Don’t get me wrong, there are good reasons to write something yourself. One of the most obvious is that you may want to do it for the learning experience. Chapter 6 of Robert Martin’s book Clean Coder makes some great points on the value of practicing the act of programming. In my eyes, writing a solution to a problem you have is great practice for seeing both the needs of the user (your code which needs the library) and the design decisions of the implementation. However, make sure that the code you produce doesn’t blind you from making better engineering decisions about other code you work on. Value practice for being better at coding, not making it an excuse to use your solution over another, especially if an existing library has obvious benefits.

You also may consider writing your own solution because there are licensing issues, or that the organization you work in mandates you can’t use other libraries. Those situations are out of your control, so they aren’t a part of this discussion.

I’ll get to the crux of the argument by looking at it through the lens of economics. Whether you see time itself as a currency (i.e. if you work on code on your own time) or view time as having a monetary value connected to it via your employer (i.e. it’s your job to write code), the economics of using other people’s code is very valuable. You add maximal value to a code base per unit of time by minimizing the amount of complexity you must deal with. Thus I’m arguing that for code which needs a tasking system adds maximal value if you’ve spent minimal time on using an existing one. If you’re skeptical and think that you can write one faster than using an existing one, then you may be in for a surprise!

When should I write one?

If you’ve carefully considered existing solutions and ruled them out for technical reasons, then BRAVO…you’ve done a wonderful thing! The suggestion to not write a tasking system is a default position to take for the masses, not a rule to blindly follow which has no exceptions.

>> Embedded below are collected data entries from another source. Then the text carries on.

With PET-OMAD-S (machine-learned potential), we obtain for Ca4SSe3 [P4/mmm] a GH of 34.27 GPa, a modulus of elasticity (Hill average) of 84.19 GPa, an elastic stiffness coefficient c11 of 95.05 GPa, an elastic stiffness coefficient c12 of 41.40 GPa, an elastic stiffness coefficient c13 of 18.51 GPa and an elastic stiffness coefficient c33 of 118.1 GPa.
Calculations on GeZr2O6 [Cm] with PBEsol yield a GH of 47.59 GPa, a modulus of elasticity (Hill average) of 128.7 GPa, a Voigt-Reuss-Hill Poisson ratio ν_VRH of 0.352, a polycrystalline P-wave velocity of 6.330 km s⁻¹ and a polycrystalline transverse sound velocity of 3.025 km s⁻¹.
Calculations on HfCoGe [P4/nmm] with MACE-MPA-0 (machine-learned potential) yield a GH of 75.58 GPa, a modulus of elasticity (Hill average) of 195.6 GPa, an elastic stiffness coefficient c11 of 229.1 GPa, an elastic stiffness coefficient c12 of 88.36 GPa, an elastic stiffness coefficient c13 of 130.1 GPa and an elastic stiffness coefficient c33 of 299.3 GPa.
Calculations on ScAgHfS4 [Imma] with PET-OMAD-S (machine-learned potential) yield a GH of 23.47 GPa, a modulus of elasticity (Hill average) of 63.89 GPa, a Voigt-Reuss-Hill Poisson ratio ν_VRH of 0.361, a polycrystalline P-wave velocity of 4.573 km s⁻¹, a polycrystalline transverse sound velocity of 2.132 km s⁻¹ and a ΘD (elastic) of 258.6 K.
Calculations on V3TiZr2O2 [Imm2] with PET-OMat-S (machine-learned potential) (remark: doubtful: the cell is unstable against strain in DFT) yield a GH of 30.88 GPa, a modulus of elasticity (Hill average) of 84.59 GPa, a Voigt-Reuss-Hill Poisson ratio ν_VRH of 0.369, a polycrystalline P-wave velocity of 5.086 km s⁻¹, a polycrystalline transverse sound velocity of 2.314 km s⁻¹ and a ΘD (elastic) of 315.3 K.
With PET-MAD-S 1.6 (machine-learned potential), we obtain for Fr3CsBr4I4 [Amm2] a GH of 4.82 GPa, a modulus of elasticity (Hill average) of 12.39 GPa, a Voigt-Reuss-Hill Poisson ratio ν_VRH of 0.286, a polycrystalline P-wave velocity of 1.872 km s⁻¹, a polycrystalline transverse sound velocity of 1.025 km s⁻¹ and a ΘD (elastic) of 92.86 K.
Calculations on GaRh5CoMo [Pmmm] with SevenNet-l3i5 (machine-learned potential) yield a GH of 79.09 GPa, a modulus of elasticity (Hill average) of 214.3 GPa, a maximum zone-centre phonon frequency ω_max of the modelled cell of 229.2 1/cm, a mixing enthalpy with respect to P4/mmm MoRh6Ga and P4/mmm MoCo6Ga of -5.370 meV per atom, a Voigt-Reuss-Hill Poisson ratio ν_VRH of 0.355 and a polycrystalline P-wave velocity of 5.654 km s⁻¹.
With PET-OMat-S (machine-learned potential), we obtain for GaZr3N [Cmcm] a GH of 81.03 GPa, a modulus of elasticity (Hill average) of 202.8 GPa, a Voigt-Reuss-Hill Poisson ratio ν_VRH of 0.251, a polycrystalline P-wave velocity of 5.953 km s⁻¹, a polycrystalline transverse sound velocity of 3.432 km s⁻¹ and a ΘD (elastic) of 439.0 K.
Calculations on GaZn2AuLa [I4mm] with MACE-MPA-0 (machine-learned potential) yield a GH of 23.91 GPa, a modulus of elasticity (Hill average) of 64.36 GPa, an elastic stiffness coefficient c11 of 97.43 GPa, an elastic stiffness coefficient c12 of 44.21 GPa, an elastic stiffness coefficient c13 of 63.90 GPa and an elastic stiffness coefficient c33 of 91.59 GPa.
Calculations on Al7Ru [Fmmm] with PET-OMat-S (machine-learned potential) yield a GH of 54.44 GPa, a modulus of elasticity (Hill average) of 139.7 GPa, a Voigt-Reuss-Hill Poisson ratio ν_VRH of 0.283, a polycrystalline P-wave velocity of 6.784 km s⁻¹, a polycrystalline transverse sound velocity of 3.730 km s⁻¹ and a ΘD (elastic) of 497.7 K.
With PET-OMat-S (machine-learned potential), we obtain for NiGe2 [Pnnm] a GH of 34.03 GPa, a modulus of elasticity (Hill average) of 91.80 GPa, a Voigt-Reuss-Hill Poisson ratio ν_VRH of 0.349, a polycrystalline P-wave velocity of 4.527 km s⁻¹, a polycrystalline transverse sound velocity of 2.182 km s⁻¹ and a ΘD (elastic) of 291.0 K.
Calculations on AlZnY2 [P4/mmm] with PET-OMAD-S (machine-learned potential) yield a GH of 34.50 GPa, a modulus of elasticity (Hill average) of 86.85 GPa, a relative total energy (Fm-3m phase taken as zero) of -2.18 meV per atom, a Voigt-Reuss-Hill Poisson ratio ν_VRH of 0.259, a polycrystalline P-wave velocity of 4.587 km s⁻¹ and a polycrystalline transverse sound velocity of 2.617 km s⁻¹.
With MACE-MPA-0 (machine-learned potential), we obtain for Zr3Ga [Pm-3n] a GH of 50.40 GPa, a modulus of elasticity (Hill average) of 129.4 GPa, an elastic stiffness coefficient c11 of 183.4 GPa, an elastic stiffness coefficient c12 of 57.88 GPa, an elastic stiffness coefficient c44 of 43.51 GPa and a Voigt-Reuss-Hill Poisson ratio ν_VRH of 0.284.
With PET-MAD-S 1.6 (machine-learned potential), we obtain for LiRbGeF6 [P312] a GH of 15.06 GPa, a modulus of elasticity (Hill average) of 38.92 GPa, an elastic stiffness coefficient c11 of 53.37 GPa, an elastic stiffness coefficient c12 of 20.48 GPa, an elastic stiffness coefficient c13 of 19.31 GPa and an elastic stiffness coefficient c33 of 55.67 GPa.
Calculations on In3Hg2CdSb3Te3 [Cm] with MACE-MPA-0 (machine-learned potential) yield a GH of 14.40 GPa, a modulus of elasticity (Hill average) of 38.27 GPa, a Voigt-Reuss-Hill Poisson ratio ν_VRH of 0.329, a polycrystalline P-wave velocity of 3.044 km s⁻¹, a polycrystalline transverse sound velocity of 1.538 km s⁻¹ and a ΘD (elastic) of 154.8 K.
With MACE-MPA-0+D3(BJ) (machine-learned potential), we obtain for Sc3AsS2Se4 [Cm] a GH of 29.66 GPa, a modulus of elasticity (Hill average) of 73.24 GPa and a Voigt-Reuss-Hill Poisson ratio ν_VRH of 0.235.
With PBEsol, we obtain for Sc4AsN3 [Pm-3m] a GH of 115.0 GPa, a modulus of elasticity (Hill average) of 275.8 GPa, a maximum zone-centre phonon frequency ω_max of the modelled cell of 488.8 1/cm, a Voigt-Reuss-Hill Poisson ratio ν_VRH of 0.200, a polycrystalline P-wave velocity of 8.197 km s⁻¹ and a polycrystalline transverse sound velocity of 5.021 km s⁻¹.
With PBEsol, we obtain for Cd6S2SeTe3 [P3m1] a GH of 14.43 GPa, a modulus of elasticity (Hill average) of 39.28 GPa, an elastic stiffness coefficient c11 of 70.00 GPa, an elastic stiffness coefficient c12 of 37.14 GPa, an elastic stiffness coefficient c13 of 33.21 GPa and an elastic stiffness coefficient c33 of 77.43 GPa.
With PET-OMat-S (machine-learned potential), we obtain for Cu3GeN [Pm-3m] a GH of 22.94 GPa, a modulus of elasticity (Hill average) of 64.82 GPa, an elastic stiffness coefficient c11 of 162.5 GPa, an elastic stiffness coefficient c12 of 104.4 GPa, an elastic stiffness coefficient c44 of 19.58 GPa and a Voigt-Reuss-Hill Poisson ratio ν_VRH of 0.413.
Calculations on GaInZn4Y6 [C2/m] with PET-OMAD-S (machine-learned potential) yield a GH of 29.93 GPa, a modulus of elasticity (Hill average) of 77.15 GPa, a Voigt-Reuss-Hill Poisson ratio ν_VRH of 0.289, a polycrystalline P-wave velocity of 4.089 km s⁻¹, a polycrystalline transverse sound velocity of 2.228 km s⁻¹ and a ΘD (elastic) of 262.1 K.
Calculations on VWSi4 [P4/nmm] with PET-OMat-S (machine-learned potential) yield a GH of 142.0 GPa, a modulus of elasticity (Hill average) of 340.8 GPa, an elastic stiffness coefficient c11 of 302.9 GPa, an elastic stiffness coefficient c12 of 159.9 GPa, an elastic stiffness coefficient c13 of 97.57 GPa and an elastic stiffness coefficient c33 of 389.1 GPa.
Calculations on AgCu2Ir3Sc6 [Immm] with PET-OMat-S (machine-learned potential) yield a GH of 44.72 GPa, a modulus of elasticity (Hill average) of 119.5 GPa, a maximum zone-centre phonon frequency ω_max of the modelled cell of 275.5 1/cm, a mixing enthalpy with respect to Fm-3m Sc2IrCu and Fm-3m Sc2IrAg of 0.309 meV per atom, a Voigt-Reuss-Hill Poisson ratio ν_VRH of 0.336 and a polycrystalline P-wave velocity of 4.595 km s⁻¹.
With PET-OMAD-S (machine-learned potential), we obtain for SnAlNb4C2 [P-6m2] a GH of 88.51 GPa, a modulus of elasticity (Hill average) of 224.2 GPa, an elastic stiffness coefficient c11 of 258.5 GPa, an elastic stiffness coefficient c12 of 91.51 GPa, an elastic stiffness coefficient c13 of 119.0 GPa and an elastic stiffness coefficient c33 of 265.1 GPa.
Calculations on PbBa4O5 [I4] with PBEsol yield a GH of 38.28 GPa, a modulus of elasticity (Hill average) of 97.37 GPa, an elastic stiffness coefficient c11 of 129.1 GPa, an elastic stiffness coefficient c12 of 46.00 GPa and an elastic stiffness coefficient c13 of 41.69 GPa.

To me, the best evidence against using an existing solution is to have concrete measurements showing an insufficiency. Too many times I’ve heard engineers say statements like “I wrote it so it’s good” or “I’ve spent so much time optimizing the code, it can’t go any faster”. Heck, I’ve said those things myself…I think we have all been in situations where we want to defend our code first before considering someone else’s work. At the end of the day, however, numbers won’t lie: whether you show run-time performance measurements or lines of code reduced by using a library, they will be something that everyone can equally examine together.

Defining what we are after…what is a ‘tasking system’?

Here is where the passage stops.